Doing MORE with LESS. Getting Help from Big Solution Providers.

One advantage large businesses have over small businesses is that they have more money, thus more resources and can do more things than their smaller competition can. For example, if a small business works with Wal-Mart, they must confirm to Wal-Mart’s demanding standards of packing, shipping, logistics, and more. For a larger business this is no problem, but many smaller businesses don’t have the staff to please one customer and their other customers.
Think about manufacturing. Dell, Ford and other large companies have their own problems. Imagine the problems a smaller businesses could face in navigating manufacturing operations with a small staff.
SAP, UPS and other companies have solutions to help smaller businesses do MUCH more with less.
Fortune Small Business writes Once upon a time it was easy to tell the difference between a small business and a large competitor: Big firms had access to more capital, diverse markets, better technology, and economies of scale; small companies had to make do with whatever they could afford. But as technology has advanced, that distinction has blurred.
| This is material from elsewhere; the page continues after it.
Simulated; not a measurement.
{"formula": "SrAu2Si2", "space_group": "I4/mmm", "property": "surface energy and work function", "of": {"face": "(0 0 1)", "terminations": ["Sr, with Si at 1.19 Å beneath it as cut", "Si, with 2 Au at 1.35 Å beneath it as cut"]}, "method": {"name": "r²SCAN on a slab", "program": "dft", "known_error": "In our r²SCAN tests, work functions were 0.2 eV too low on average and up to 0.7 (37 faces of 16 crystals), and five elements' mean surface energies within 21% of measurement; compounds' are untested."}, "notes": ["The surface stress is rough: in our test on one face of a metal, it went from 0.8 to 1.9 N/m with the mesh and the thickness.", "The cut breaks 20.4 Sr–Au (3.36 Å), 20.4 Sr–Si (3.35 Å) and 5.1 Si–Si (2.37 Å) bonds per nm², for the two new faces together.", "The slab's two sides differ, so its energy and stress are their means, and any pair of numbers is in the order of the terminations.", "The slab is bare and stoichiometric. A learned potential (PET-OMat) chose its cut and starting positions, from which r²SCAN relaxed it, with its middle held. A reconstruction may have been missed, and no other thickness was tried.", "The values leave out spin–orbit coupling."], "caution": "The crystal's structure or ground state is in some doubt; see the notes after the results.", "structure": {"cell": {"a": 4.429, "c": 10.126}, "sites": [["Sr", "2a", 0, 0, 0], ["Au", "4d", 0, 0.5, 0.25], ["Si", "4e", 0, 0, 0.3829]], "relaxed_in": "r²SCAN", "starting_structure": "a calculated one from the Materials Project", "slab": {"atoms": 30, "thickness_A": 15.2, "surface_cell": {"a": 4.43, "b": 8.86, "gamma": 90.0}}}, "values": {"mean_surface_energy_J_per_m2": 1.28, "work_function_eV": [2.29, 4.67], "mean_tensile_surface_stress_averaged_over_directions_N_per_m": -0.4, "outer_atoms_move_out_from_slab_middle_A": [{"Sr": -0.14}, {"Si": -0.36}]}, "ground_state": {"method": "r²SCAN", "program": "dft", "energy_above_hull_meV_per_atom": 7, "magnetic_order": "none"}, "notes_on_the_results": {"notes": ["Relaxing doubles the face's cell.", "Another cut of this face gives 1.28 J/m².", "Another cut of this face gives 1.16 J/m².", "The remaining notes are on the crystal's structure and ground state.", "Learned potentials relaxed some other structures of this formula and put them higher, and DFT didn't calculate them, so one may still be lower."]}, "run_times": {"this_property": ["The learned potential PET-OMat, first guess at the structure, which DFT may not use (5 atoms): 9 s on 4 vCPUs (Intel Xeon).", "The learned potential PET-OMat, screening and relaxations of candidate slabs, 3 runs (at most 112 atoms): from 39 s (1 face) to 3.7 min (12 faces) on 16 vCPUs (AMD EPYC), summing to 5.1 min.", "r²SCAN relaxation in a fixed cell, 6 runs (cell with vacuum): from 16 s (15 atoms, 81 k-points, 4 steps) to 97 s (30 atoms, 45 k-points, 6 steps) on 16 vCPUs (AMD EPYC), summing to 5.8 min.", "r²SCAN single point, 9 runs: from 20 s (10 atoms, 1,183 k-points) to 92 s (30 atoms, 91 k-points, cell with vacuum) on 16 vCPUs (AMD EPYC), summing to 7.4 min.", "r²SCAN single point, 3 runs (5 atoms): from 17 s (13×13×13 k-mesh) to 78 s (2,275 k-points) on 4 vCPUs (AMD EPYC), summing to 2.5 min.", "Together these used 5.0 vCPU-hours.", "These runs were for 6 cuts of its faces together."]}}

Just as mainframe computers gave way to cheap PCs on every desk, Yellow Pages ads are being replaced by low-cost websites, and regional sales forces by search terms purchased from Google and Yahoo. Harvard Business School professor Clayton Christensen cites overnight shipping as another of history’s great leveler, giving smaller manufacturers the ability to send parts across the globe in less than a day and robbing big firms of a competitive advantage.
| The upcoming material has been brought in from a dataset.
0.8333, 0.5, 0.1661], ["Si", 0.0, 0.8333, 0.1661], ["Si", 0.0, 0.3333, 0.1661], ["C", 1.0, 0.5, 0.1799], ["C", 0.1667, 0.8333, 0.1799], ["C", 0.0, 0.0, 0.1799], ["C", 0.1667, 0.3333, 0.1799], ["C", 0.3333, 0.6667, 0.1799], ["C", 0.3333, 0.1667, 0.1799], ["C", 0.5, 0.5, 0.1799], ["C", 0.6667, 0.8333, 0.1799], ["C", 0.5, 1.0, 0.1799], ["C", 0.6667, 0.3333, 0.1799], ["C", 0.8333, 0.6667, 0.1799], ["C", 0.8333, 0.1667, 0.1799], ["Si", 1.0, 0.5, 0.2215], ["Si", 0.1667, 0.8333, 0.2215], ["Si", 0.0, 0.0, 0.2215], ["Si", 0.1667, 0.3333, 0.2215], ["Si", 0.3333, 0.6667, 0.2215], ["Si", 0.3333, 0.1667, 0.2215], ["Si", 0.5, 0.5, 0.2215], ["Si", 0.6667, 0.8333, 0.2215], ["Si", 0.5, 1.0, 0.2215], ["Si", 0.6667, 0.3333, 0.2215], ["Si", 0.8333, 0.6667, 0.2215], ["Si", 0.8333, 0.1667, 0.2215], ["C", 0.1667, 0.6667, 0.2354], ["C", 0.3333, 0.0, 0.2354], ["C", 0.1667, 0.1667, 0.2354], ["C", 0.3333, 0.5, 0.2354], ["C", 0.5, 0.8333, 0.2354], ["C", 0.5, 0.3333, 0.2354], ["C", 0.6667, 0.6667, 0.2354], ["C", 0.8333, 0.0, 0.2354], ["C", 0.6667, 0.1667, 0.2354], ["C", 0.8333, 0.5, 0.2354], ["C", 0.0, 0.8333, 0.2354], ["C", 0.0, 0.3333, 0.2354], ["H", 0.1667, 0.6667, 0.2589], ["H", 0.3333, 0.0, 0.2589], ["H", 0.1667, 0.1667, 0.2589], ["H", 0.3333, 0.5, 0.2589], ["H", 0.5, 0.8333, 0.2589], ["H", 0.5, 0.3333, 0.2589], ["H", 0.6667, 0.6667, 0.2589], ["H", 0.8333, 0.0, 0.2589], ["H", 0.6667, 0.1667, 0.2589], ["H", 0.8333, 0.5, 0.2589], ["H", 0.0, 0.8333, 0.2589], ["H", 0.0, 0.3333, 0.2589], ["O", 0.6531, 0.2748, 0.7888], ["O", 0.1767, 0.6325, 0.9032], ["Al", 0.2507, 0.2854, 0.78], ["Al", 0.978, 0.8403, 0.6975], ["O", 0.5943, 0.0288, 0.8086], ["Al", 0.6217, 0.8752, 0.8048], ["O", 0.1499, 0.3188, 0.9642], ["La", 0.7367, 0.1574, 0.7571], ["O", 0.5442, 0.9467, 0.7371], ["O", 0.9172, 0.6347, 0.8778], ["O", 0.3684, 0.9148, 0.6855], ["La", 0.7762, 0.5301, 0.7311], ["O", 0.1516, 0.9728, 0.6879], ["O", 0.4977, 0.9919, 0.6383], ["O", 0.6029, 0.6102, 0.7518], ["O", 0.8128, 0.1682, 0.9645], ["O", 0.8235, 0.139, 0.6397], ["O", 0.8828, 0.9326, 0.6877], ["O", 0.1672, 0.8477, 0.9642], ["Al", 0.0198, 0.1842, 0.8086], ["O", 0.1588, 0.6178, 0.8429], ["O", 0.6614, 0.3264, 0.9638], ["O", 0.6948, 0.843, 0.8372], ["O", 0.9386, 0.4263, 0.7457], ["O", 0.9806, 0.0605, 0.8373], ["Al", 0.4737, 0.8411, 0.6638], ["O", 0.3842, 0.2447, 0.7705], ["Al", 0.704, 0.4457, 0.8054], ["Al", 0.2954, 0.6697, 0.87], ["La", 0.1112, 0.6008, 0.7805], ["O", 0.0162, 0.0017, 0.9621], ["O", 0.4697, 0.7129, 0.7965], ["O", 0.8071, 0.6412, 0.6377], ["Al", 0.3651, 0.8838, 0.7259], ["O", 0.1375, 0.4118, 0.7011], ["O", 0.8472, 0.1684, 0.7123], ["O", 0.3789, 0.8632, 0.8744], ["Al", 0.2709, 0.9751, 0.6615], ["La", 0.1333, 0.1859, 0.6765], ["O", 0.1526, 0.903, 0.9119], ["O", 0.3349, 0.0159, 0.742], ["La", 0.1673, 0.6283, 0.6791], ["La", 0.2424, 0.2518, 0.8642], ["O", 0.6791, 0.8097, 0.6368], ["Al", 0.6633, 0.6703, 0.9502], ["Al", 0.1725, 0.0302, 0.9408], ["O", 0.0841, 0.3231, 0.8912], ["O", 0.8561, 0.5847, 0.7858], ["Al", 0.8564, 0.5192, 0.658], ["La", 0.3736, 0.0401, 0.7943], ["Al", 0.8152, 0.0011, 0.857], ["La", 0.3558, 0.8715, 0.9298], ["La", 0.6249, 0.6144, 0.8664], ["La", 0.2462, 0.4876, 0.9291], ["La", 0.5361, 0.138, 0.8694], ["La", 0.6584, 0.1734, 0.6782], ["Al", 0.7413, 0.2133, 0.8192], ["O", 0.8665, 0.4079, 0.6876], ["La", 0.3973, 0.5052, 0.716], ["O", 0.32, 0.1365, 0.641], ["Al", 0.6538, 0.6425, 0.6548], ["O", 0.1719, 0.3385, 0.6392], ["O", 0.6687, 0.8251, 0.9634], ["O", 0.5962, 0.2695, 0.7229], ["O", 0.9157, 0.8018, 0.7347], ["O", 0.0097, 0.514, 0.9623], ["O", 0.3235, 0.1462, 0.9646], ["O", 0.3173, 0.0776, 0.8435], ["O", 0.5019, 0.5161, 0.9648], ["O", 0.3379, 0.6817, 0.9631], ["O", 0.4196, 0.7061, 0.6929], ["Al", 0.4967, 0.5732, 0.7843], ["O", 0.9445, 0.6667, 0.6862], ["O", 0.6522, 0.9481, 0.6777], ["O", 0.32, 0.4614, 0.7667], ["O", 0.3497, 0.6965, 0.6388], ["O", 0.7575, 0.9337, 0.7765], ["O", 0.5302, 0.0208, 0.9652], ["O", 0.1731, 0.8273, 0.6385], ["O", 0.77, 0.1429, 0.8537], ["O", 0.5828, 0.5136, 0.8116], ["O", 0.4885, 0.3464, 0.8783], ["O", 0.0748, 0.1286, 0.7762], ["La", 0.936, 0.8561, 0.7832], ["O", 0.6508, 0.6217, 0.6924], ["Al", 0.8093, 0.9756, 0.6562], ["La", 0.4815, 0.3308, 0.9292], ["O", 0.2169, 0.1817, 0.916], ["O", 0.9999, 0.5222, 0.6375], ["O", 0.8156, 0.6688, 0.9657], ["O", 0.5135, 0.1281, 0.9182], ["O", 0.6983, 0.3559, 0.6403], ["La", 0.1324, 0.8252, 0.8576], ["Al", 0.9614, 0.3548, 0.7127], ["Al", 0.4119, 0.2, 0.7336], ["O", 0.7392, 0.3652, 0.8381], ["O", 0.9087, 0.2593, 0.8022], ["O", 0.7944, 0.2695, 0.9123], ["O", 0.6569, 0.6011, 0.9158], ["O", 0.3916, 0.5799, 0.8788], ["O", 0.2049, 0.3134, 0.8165], ["Al", 0.6751, 0.1877, 0.9438], ["O", 0.5017, 0.5073, 0.6383], ["La", 0.6898, 0.8449, 0.7233], ["O", 0.22, 0.7136, 0.7365], ["La", 0.9409, 0.4149, 0.8721], ["La", 0.9402, 0.132, 0.9251], ["La", 0.9666, 0.6573, 0.9288], ["O", 0.1407, 0.8333, 0.8009], ["O", 0.8254, 0.9537, 0.8927], ["O", 0.3315, 0.2664, 0.7093], ["O", 0.9786, 0.0066, 0.6375]]}, "definitions": "The barrier for holes is the channel's valence edge less the insulator's, and that for electrons is the insulator's conduction edge less the channel's. By our own rule, the glass's valence edge passes over one filled level for every 20 anions, which in oxides usually puts it 0.2 to 0.7 eV under the highest, and with nitrogen can put it further. Its conduction edge passes over up to as many empty levels that are spread over fewer than ten atoms.", "notes_on_the_results": {"known_limit": "Against 12 measured cases on GaN and SiC, ten of this method's conduction edges were within about 0.8 eV, as often high as low. MgO's was about 3 eV too low, and that of an oxide of Al and Ti 1.5 eV too high. So a change in the barrier for electrons between insulators was no better than predicting none. "}, "run_times": ["r²SCAN and HSE06 on the channel's crystal (8 atoms): 8 s on 16 vCPUs (Intel Xeon).", "melt, quench and vibrations of the glass with PET-MAD, 6 runs (105 atoms): 854 to 948 s each on 4 vCPUs (Intel Xeon).", "r²SCAN relaxation of the glass in the DFT code, 6 runs (105 atoms): 147 to 746 s each on 16 vCPUs (AMD EPYC, Intel Xeon).", "levels of the glass in the DFT code, once with HSE06 and twice with dielectric-dependent PBE0, 6 runs (105 atoms): 318 to 396 s each on 16 vCPUs (AMD EPYC, Intel Xeon).", "melt and quench of the insulator on the channel with PET-MAD, 10 runs (280 atoms): 1,073 to 2,052 s each on 16 vCPUs (AMD EPYC, Intel Xeon).", "r²SCAN relaxation of the stack in the DFT code, 10 runs (376 atoms): 181 to 873 s each on 16 vCPUs (AMD EPYC, Intel Xeon)."]}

The past couple of years have ushered in a new wave of tools for entrepreneurs who want to play big, as software and service providers have begun to adapt their offerings-previously available only to large firms-for small businesses. “The attitude used to be, ‘We’re going to take this product we have for enterprise, strip out a lot of functionality, and small business is going to have to use it,'” says Chris Hazelton, senior analyst at IDC, an IT market-research firm based in Framingham, Mass. “Now companies are either building products specifically for small business or making the products modular so they’re lower-priced and scalable.”